» **TASK DIRECTIONS**:
From the forum post on Gaussian processes below, list the three methods it names for handling f with non-gaussian likelihoods, given that f(x,\theta) cannot be computed from the parameters alone.

So, sorry for the confusion, but maybe explaining where I come from will help in this case. Normally I would compute the solution of the model given the parameters, f(x,\theta), and evaluate its likelihood given the data, p(y|f(x,\theta) which combined with the priors will give the posterior density and the MCMC algorithm would do its thing – that’s pretty straightforward, and like you said, I prefer not to have to care about how it’s doing it unless I have to.

Gaussian processes seem to work a little different with non-gaussian likelihoods, because we can’t compute f(x,\theta) (the posterior, not from inference but from the GP itself) from the parameters alone, because it is a function of the data y. The most common approach to get around this seems to be trying to get an approximation of f via Laplace approximation or expectation propagation, but that is not how you are doing it. The other less discussed way is sampling (inferring) f directly with MCMC, which would fit right into the (joint) inference of the hyperparameters. There seems to be no other way around one of those strategies for non-gaussian likelihoods, unless there is something else I never heard of.

» **GIVEN MATERIAL**:
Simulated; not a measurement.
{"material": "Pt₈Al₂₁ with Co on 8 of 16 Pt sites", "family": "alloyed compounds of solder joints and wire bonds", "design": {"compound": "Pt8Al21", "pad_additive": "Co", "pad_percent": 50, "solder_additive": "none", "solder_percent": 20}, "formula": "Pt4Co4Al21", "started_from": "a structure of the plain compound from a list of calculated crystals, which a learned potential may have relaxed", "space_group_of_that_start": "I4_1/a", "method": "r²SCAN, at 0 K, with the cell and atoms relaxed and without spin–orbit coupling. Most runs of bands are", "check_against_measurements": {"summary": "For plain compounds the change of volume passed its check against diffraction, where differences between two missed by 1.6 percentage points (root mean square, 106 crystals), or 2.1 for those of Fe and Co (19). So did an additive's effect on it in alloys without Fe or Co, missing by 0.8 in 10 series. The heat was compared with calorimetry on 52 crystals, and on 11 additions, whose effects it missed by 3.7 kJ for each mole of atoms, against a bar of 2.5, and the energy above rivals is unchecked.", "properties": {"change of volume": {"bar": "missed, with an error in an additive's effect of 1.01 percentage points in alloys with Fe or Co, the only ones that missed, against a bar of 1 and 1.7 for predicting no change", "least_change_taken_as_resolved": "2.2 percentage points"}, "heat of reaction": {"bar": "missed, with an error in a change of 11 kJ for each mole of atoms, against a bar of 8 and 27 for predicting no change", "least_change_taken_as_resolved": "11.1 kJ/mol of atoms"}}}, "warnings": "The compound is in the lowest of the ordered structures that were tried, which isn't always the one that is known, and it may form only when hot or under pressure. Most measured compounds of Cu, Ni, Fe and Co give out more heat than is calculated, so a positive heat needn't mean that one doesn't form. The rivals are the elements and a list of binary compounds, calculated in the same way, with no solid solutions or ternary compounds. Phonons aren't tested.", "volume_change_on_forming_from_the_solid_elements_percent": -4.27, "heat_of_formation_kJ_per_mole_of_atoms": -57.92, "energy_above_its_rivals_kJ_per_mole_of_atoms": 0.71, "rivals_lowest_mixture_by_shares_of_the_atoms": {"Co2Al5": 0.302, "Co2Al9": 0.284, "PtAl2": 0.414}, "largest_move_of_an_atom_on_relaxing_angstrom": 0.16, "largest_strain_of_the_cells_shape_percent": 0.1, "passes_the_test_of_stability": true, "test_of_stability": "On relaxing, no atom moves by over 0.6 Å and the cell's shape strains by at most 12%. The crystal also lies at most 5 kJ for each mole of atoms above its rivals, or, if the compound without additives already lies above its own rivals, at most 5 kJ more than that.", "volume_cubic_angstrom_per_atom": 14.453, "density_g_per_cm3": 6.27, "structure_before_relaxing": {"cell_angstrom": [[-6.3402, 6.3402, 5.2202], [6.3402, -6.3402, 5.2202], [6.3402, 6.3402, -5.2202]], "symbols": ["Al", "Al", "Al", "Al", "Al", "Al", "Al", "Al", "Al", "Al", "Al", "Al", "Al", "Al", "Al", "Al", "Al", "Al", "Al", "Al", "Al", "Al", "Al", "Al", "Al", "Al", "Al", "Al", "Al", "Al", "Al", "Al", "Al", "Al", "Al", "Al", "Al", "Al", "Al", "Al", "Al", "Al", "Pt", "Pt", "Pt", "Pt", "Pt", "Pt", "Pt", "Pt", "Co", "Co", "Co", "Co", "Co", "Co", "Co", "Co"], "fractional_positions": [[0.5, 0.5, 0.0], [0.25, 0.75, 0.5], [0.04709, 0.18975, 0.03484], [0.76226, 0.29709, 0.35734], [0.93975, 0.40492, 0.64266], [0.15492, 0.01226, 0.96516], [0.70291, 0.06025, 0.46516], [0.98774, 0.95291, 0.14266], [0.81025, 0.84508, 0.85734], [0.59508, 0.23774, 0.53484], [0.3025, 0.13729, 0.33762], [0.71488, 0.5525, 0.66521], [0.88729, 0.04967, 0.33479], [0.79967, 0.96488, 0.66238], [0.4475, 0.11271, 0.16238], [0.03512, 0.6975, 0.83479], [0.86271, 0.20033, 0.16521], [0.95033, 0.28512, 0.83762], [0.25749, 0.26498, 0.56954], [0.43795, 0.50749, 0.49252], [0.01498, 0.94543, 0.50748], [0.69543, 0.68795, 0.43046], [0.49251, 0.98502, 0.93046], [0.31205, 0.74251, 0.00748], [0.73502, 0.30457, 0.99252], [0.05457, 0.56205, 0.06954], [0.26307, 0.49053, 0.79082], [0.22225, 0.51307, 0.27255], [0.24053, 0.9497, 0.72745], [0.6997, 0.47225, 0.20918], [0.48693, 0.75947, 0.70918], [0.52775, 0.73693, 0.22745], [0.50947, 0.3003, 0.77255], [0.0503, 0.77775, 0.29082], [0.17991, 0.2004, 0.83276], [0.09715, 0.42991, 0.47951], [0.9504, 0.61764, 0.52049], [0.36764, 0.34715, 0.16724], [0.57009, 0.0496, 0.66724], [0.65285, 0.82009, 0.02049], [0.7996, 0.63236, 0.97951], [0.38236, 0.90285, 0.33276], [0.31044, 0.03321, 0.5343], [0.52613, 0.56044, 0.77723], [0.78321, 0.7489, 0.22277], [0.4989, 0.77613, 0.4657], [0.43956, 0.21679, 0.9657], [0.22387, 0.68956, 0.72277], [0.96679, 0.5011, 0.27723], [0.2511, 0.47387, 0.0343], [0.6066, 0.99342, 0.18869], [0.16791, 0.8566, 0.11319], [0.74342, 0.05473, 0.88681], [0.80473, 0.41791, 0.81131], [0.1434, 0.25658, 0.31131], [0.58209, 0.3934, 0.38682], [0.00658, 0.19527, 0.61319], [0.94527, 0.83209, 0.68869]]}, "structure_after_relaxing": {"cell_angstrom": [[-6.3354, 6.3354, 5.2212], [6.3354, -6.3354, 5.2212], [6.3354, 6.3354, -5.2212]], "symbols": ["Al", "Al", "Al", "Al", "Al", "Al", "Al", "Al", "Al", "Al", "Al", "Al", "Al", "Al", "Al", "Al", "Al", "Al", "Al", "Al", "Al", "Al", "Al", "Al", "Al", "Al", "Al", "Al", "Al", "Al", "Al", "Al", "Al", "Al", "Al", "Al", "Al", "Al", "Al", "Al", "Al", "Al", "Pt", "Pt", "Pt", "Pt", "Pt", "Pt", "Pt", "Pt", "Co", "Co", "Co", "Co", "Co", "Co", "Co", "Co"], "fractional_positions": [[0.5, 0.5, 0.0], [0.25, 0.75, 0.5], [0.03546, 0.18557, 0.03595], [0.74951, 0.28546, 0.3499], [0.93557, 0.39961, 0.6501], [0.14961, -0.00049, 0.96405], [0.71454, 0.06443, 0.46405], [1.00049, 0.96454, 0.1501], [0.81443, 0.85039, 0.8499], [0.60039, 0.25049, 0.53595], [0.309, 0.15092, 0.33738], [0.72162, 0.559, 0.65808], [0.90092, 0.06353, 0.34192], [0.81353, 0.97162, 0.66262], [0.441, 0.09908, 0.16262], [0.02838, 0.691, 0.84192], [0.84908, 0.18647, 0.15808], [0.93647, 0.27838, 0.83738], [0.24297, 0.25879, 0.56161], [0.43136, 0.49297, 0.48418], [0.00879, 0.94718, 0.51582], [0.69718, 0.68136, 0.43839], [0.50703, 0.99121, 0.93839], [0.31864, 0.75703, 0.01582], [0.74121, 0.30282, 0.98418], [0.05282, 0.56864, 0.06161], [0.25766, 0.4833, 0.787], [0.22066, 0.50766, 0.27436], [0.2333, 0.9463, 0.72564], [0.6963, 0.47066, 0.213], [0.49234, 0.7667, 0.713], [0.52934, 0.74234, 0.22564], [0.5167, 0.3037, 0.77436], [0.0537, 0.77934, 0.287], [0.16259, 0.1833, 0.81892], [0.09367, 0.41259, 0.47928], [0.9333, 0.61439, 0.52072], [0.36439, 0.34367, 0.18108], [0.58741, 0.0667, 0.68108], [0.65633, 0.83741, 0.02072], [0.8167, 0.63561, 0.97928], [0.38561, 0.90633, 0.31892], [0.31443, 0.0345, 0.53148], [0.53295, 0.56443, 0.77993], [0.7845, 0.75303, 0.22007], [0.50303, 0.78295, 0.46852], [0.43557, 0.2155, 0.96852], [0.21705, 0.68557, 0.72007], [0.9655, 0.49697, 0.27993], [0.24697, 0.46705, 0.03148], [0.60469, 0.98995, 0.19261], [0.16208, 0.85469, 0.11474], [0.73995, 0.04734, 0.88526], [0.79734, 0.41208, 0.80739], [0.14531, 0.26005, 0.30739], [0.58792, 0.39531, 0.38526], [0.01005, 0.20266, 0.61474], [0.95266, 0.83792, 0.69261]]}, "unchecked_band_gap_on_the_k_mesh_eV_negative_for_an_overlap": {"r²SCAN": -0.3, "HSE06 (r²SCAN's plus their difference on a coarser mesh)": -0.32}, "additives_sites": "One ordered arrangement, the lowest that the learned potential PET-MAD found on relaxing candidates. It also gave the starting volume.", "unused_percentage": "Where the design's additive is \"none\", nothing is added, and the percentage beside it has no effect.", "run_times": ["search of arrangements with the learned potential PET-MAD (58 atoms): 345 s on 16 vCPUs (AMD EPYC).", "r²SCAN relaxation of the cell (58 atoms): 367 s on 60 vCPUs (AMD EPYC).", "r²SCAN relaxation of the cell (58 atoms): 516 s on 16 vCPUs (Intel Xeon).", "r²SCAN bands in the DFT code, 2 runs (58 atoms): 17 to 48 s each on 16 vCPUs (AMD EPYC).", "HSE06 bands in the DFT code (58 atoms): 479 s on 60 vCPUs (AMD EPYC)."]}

» **WRITTEN RESPONSE**:
- Laplace approximation of f
- Expectation propagation to approximate f
- Sampling (inferring) f directly with MCMC